Perhaps you will also notice that many of these ‘public’ spaces are not gated but no one will tell you that internal frontiers, far from disappearing are only becoming more aestheticised. With low-income communities being pushed out, the city is heading towards becoming more segregated. And not everyone can actually even enter Colombo, like the hundreds of family members from the North of those disappeared who were prevented from coming to Colombo for a demonstration some time ago. Again, you may not meet any of them for they too are not invited to the CHOGM dinners and parties.

Things you should miss

The little of Colombo and Sri Lanka that will be on display for Your Excellency, Distinguished Delegate and Dear Visitor, fortunately does not include some sites and events of ugly importance. One such you should avoid is the Supreme Court in Hulfstdorp. But you may run into Chief Justice Mohan Peiris who until just a few months ago was serving as a loyal Attorney General before being suddenly elevated to Chief Justice after the unconstitutional impeachment of the former Chief Justice.

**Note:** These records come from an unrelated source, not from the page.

Q: What does PBE give for cubic LaTiO₃ (space group Pm3̄m, #221)?
A: The DOS near E_F (about ±0.2 eV) is 0.398 states/eV per atom.

Q: What does rVV10 give for VMoCl₆ (space group P3̄1m, #162) (+2% biaxial strain in (101̄0), no Poisson relaxation)?
A: The DOS near E_F (about ±0.2 eV) is 0.581 states/eV per atom, the spin polarisation near the Fermi level is 74.77 %, the largest local magnetic moment (spin contribution) is 1.554 μB, the strain-induced change in total energy is 3.414 meV/atom and the mean in-plane stress σ_∥ (positive = tensile) is 1.024 GPa.

Q: What does LDA give for Ir (space group Fd3̄m, #227)?
A: The DOS near E_F (about ±0.2 eV) is 1.671 states/eV per atom.

Task: estimate the PBEsol result for TaNb3C4 (space group C2/m).
Answer: DOS near E_F (about ±0.2 eV) 0.354 states/eV per atom

Task: estimate the LDA result for cubic NiO (+1.5% biaxial strain parallel to (001)) (remark: not the ground state).
Answer: DOS near E_F (about ±0.2 eV) 0.971 states/eV per atom, mean Fermi speed 4.054 10⁵ m/s, largest local magnetic moment (spin contribution) 0.001 μB and spin polarisation near the Fermi level -12.40 %
Measurements on unstrained NiO (rock salt, Fm-3m) find an ordered moment of 2 μB (for Ni).

Task: estimate the LDA result for Pb₃Ge (space group C2/m, #12).
Answer: DOS near E_F (about ±0.2 eV) 0.517 states/eV per atom

Q: What does r2SCAN give for Ir₅Ge₂Si₃ (space group P4/mmm, #123) (fixed Co₅Ge₂Si₃ cell)?
A: The DOS near E_F (about ±0.2 eV) is 0.671 states/eV per atom.

Q: What does WC give for SrMg (space group Pm3̄m, #221) (pressure: 4 GPa)?
A: The DOS near E_F (about ±0.2 eV) is 0.774 states/eV per atom and the mean Fermi speed is 4.765 10⁵ m/s.

Task: estimate the LDA result for tetrataenite (NiFe).
Answer: DOS near E_F (about ±0.2 eV) 0.744 states/eV per atom, mean Fermi speed 3.938 10⁵ m/s, spin polarisation near the Fermi level -5.53 % and largest local magnetic moment (spin contribution) 2.300 μB
Experimentally, Fe0.5Ni0.5 (alloy, Fm-3m) has an ordered moment of 2.6 μB (for Fe, neutron diffraction and magnetometry).

Task: estimate the SCAN result for Hf2TiVN4 (space group Cmmm) (+2% biaxial strain in the (001) plane, other dimensions held) (remark: doubtful).
Answer: DOS near E_F (about ±0.2 eV) 0.280 states/eV per atom, spin polarisation near the Fermi level -53.12 %, largest local magnetic moment (spin contribution) 2.158 μB, strain-induced change in total energy 17.04 meV/atom and mean in-plane stress σ_∥ (positive = tensile) 12.47 GPa

Q: What does PBE give for Sb2Ga3P5 (space group I-4m2)?
A: The DOS near E_F (about ±0.2 eV) is 0.170 states/eV per atom.

Task: estimate the PW91 result for MoN (space group P6₃mc, #186) (at 10 GPa, starting from the wurtzite structure).
Answer: DOS near E_F (about ±0.2 eV) 0.637 states/eV per atom

Task: estimate the rSCAN result for CrN (space group P6₃/mmc, #194) (fixed WN cell).
Answer: DOS near E_F (about ±0.2 eV) 0.271 states/eV per atom, mean Fermi speed 1.913 10⁵ m/s, spin polarisation near the Fermi level 72.50 % and largest local magnetic moment (spin contribution) 3.086 μB
Measurements on unstrained CrN (phase not stated) find an ordered moment of 2.36 μB (for Cr, 4.2 K, low-temperature distorted phase, neutron diffraction).

Q: What does PBEsol give for NaCl-type InAs?
A: The DOS near E_F (about ±0.2 eV) is 0.564 states/eV per atom and the mean Fermi speed is 8.608 10⁵ m/s.

Task: estimate the r2SCAN+rVV10 result for Re₂AgGa (space group P4/mmm, #123).
Answer: DOS near E_F (about ±0.2 eV) 0.847 states/eV per atom and mean Fermi speed 4.560 10⁵ m/s

Task: estimate the PBEsol result for Re₃Co₃Pt₂ (space group P6̄m2, #187).
Answer: DOS near E_F (about ±0.2 eV) 0.971 states/eV per atom, spin polarisation near the Fermi level -22.79 % and largest local magnetic moment (spin contribution) 0.845 μB

Q: What does PBEsol give for RbSr₃AsSe₂ (space group P4/mmm, #123) (-1% biaxial strain parallel to (001))?
A: The DOS near E_F (about ±0.2 eV) is 0.243 states/eV per atom, the strain-induced change in total energy is 2.161 meV/atom and the mean in-plane stress σ_∥ (positive = tensile) is -0.796 GPa.

Task: estimate the PBEsol result for rutile WO2 (space group P42/mnm) (+2.4% biaxial strain in the (001) plane, other dimensions held) (remark: doubtful).
Answer: DOS near E_F (about ±0.2 eV) 0.248 states/eV per atom

Q: What does PBE give for B1 ScSe?
A: The DOS near E_F (about ±0.2 eV) is 0.641 states/eV per atom and the mean Fermi speed is 6.266 10⁵ m/s.

Task: estimate the PBE result for HfZr (space group P-6m2).
Answer: DOS near E_F (about ±0.2 eV) 0.909 states/eV per atom, arithmetic mean of the Voigt and Reuss shear moduli 45.99 GPa, Young's modulus (Voigt–Reuss–Hill average) 119.8 GPa, E − E(CuPt-type) -60.43 meV/atom, Poisson's ratio (Hill) 0.302 and polycrystalline longitudinal sound velocity 4.082 km s⁻¹

Q: What does PBEsol give for La₂CoAlO₆ (space group P4/mmm, #123)?
A: The DOS near E_F (about ±0.2 eV) is 0.366 states/eV per atom and the spin polarisation near the Fermi level is -73.06 %.

Q: What does PBEsol give for LaRuSi (space group P4/nmm) (-4.5% biaxial strain in the (001) plane, other dimensions held)?
A: The DOS near E_F (about ±0.2 eV) is 0.836 states/eV per atom, the strain-induced change in total energy is 73.22 meV/atom and the mean in-plane stress σ_∥ (positive = tensile) is -12.46 GPa.

Task: estimate the PBE result for ZrTi₃Si₄ (space group Pm, #6) (+0.5% biaxial strain parallel to (001)).
Answer: DOS near E_F (about ±0.2 eV) 0.315 states/eV per atom

Q: What does r2SCAN give for YFe₃GaBi (space group P6̄m2, #187) (remark: not the ground state)?
A: The DOS near E_F (about ±0.2 eV) is 0.455 states/eV per atom, the spin polarisation near the Fermi level is 10.76 % and the largest local magnetic moment (spin contribution) is 2.623 μB.

Task: estimate the PBE result for MAX-phase Ti₂AlN (-0.5% biaxial strain parallel to (101̄0)).
Answer: DOS near E_F (about ±0.2 eV) 0.463 states/eV per atom

Task: estimate the WC result for rutile VO₂ (space group P4₂/mnm, #136).
Answer: DOS near E_F (about ±0.2 eV) 0.513 states/eV per atom, spin polarisation near the Fermi level 92.57 % and largest local magnetic moment (spin contribution) 0.824 μB

Q: What does vdW-DF-cx give for Ta2VMn (space group P2/m) (-1% biaxial strain in the (001) plane)?
A: The DOS near E_F (about ±0.2 eV) is 0.950 states/eV per atom, the mean Fermi speed is 3.837 10⁵ m/s, the strain-induced change in total energy is 2.882 meV/atom and the mean in-plane stress σ_∥ (positive = tensile) is -2.887 GPa.

Q: What does PBEsol give for body-centered cubic V?
A: The DOS near E_F (about ±0.2 eV) is 1.714 states/eV per atom, the mean Fermi speed is 4.092 10⁵ m/s and the melting temperature T_m is 2182 K.
Measurements on it find a melting point of 1900 °C (high purity).

Q: What does PBE give for YNiO₃ (space group R3̄c, #167) (fixed LaNiO₃ cell)?
A: The DOS near E_F (about ±0.2 eV) is 0.294 states/eV per atom, the spin polarisation near the Fermi level is -17.50 % and the largest local magnetic moment (spin contribution) is 0.623 μB.
In the lab, unstrained YNiO3 (monoclinic perovskite, P21/c) shows an ordered moment of 0.7 μB (for Ni, Ni4+ site of charge-disproportionated structure).

Task: estimate the PBEsol result for HfV4C2N3 (space group R3m) (at 8 GPa).
Answer: DOS near E_F (about ±0.2 eV) 0.590 states/eV per atom

Q: What does PBEsol give for LaPt3B (space group P6/mmm) (+1.6% biaxial strain in the (0001) plane, other dimensions held)?
A: The DOS near E_F (about ±0.2 eV) is 0.510 states/eV per atom, the strain-induced change in total energy is 11.16 meV/atom and the mean in-plane stress σ_∥ (positive = tensile) is 6.596 GPa.

Task: estimate the LDA result for C15 ZrIr₂.
Answer: DOS near E_F (about ±0.2 eV) 0.966 states/eV per atom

Make sure you don’t attend the discussion organised by the Bar Association of Sri Lanka on commonwealth values and the rule of law. Fortunately, the current and a former UN Special Rapporteur on the Independence of Judges and Lawyers and a senior representative from International Bar Association won’t be there either as their visas, granted in August, have now been revoked.

Well, that’s that, almost. This guide would be incomplete if it did not recognise the glorious achievements of our military in transforming Colombo’s landscape. Under the leadership of President Rajapakse and his beloved brothers and family, they are being used to fundamentally restructure the Sri Lankan public and political sphere. Isn’t it wonderful that despite all the accusations of egregious brutalisation during and after the war they are now a force for extensive beautification? This is just one of the many steps on a uniquely Sri Lankan path to post-war reconciliation, about which we hope you will try and learn more.

‘Imagine, explore and discover the Island of endless opportunity.’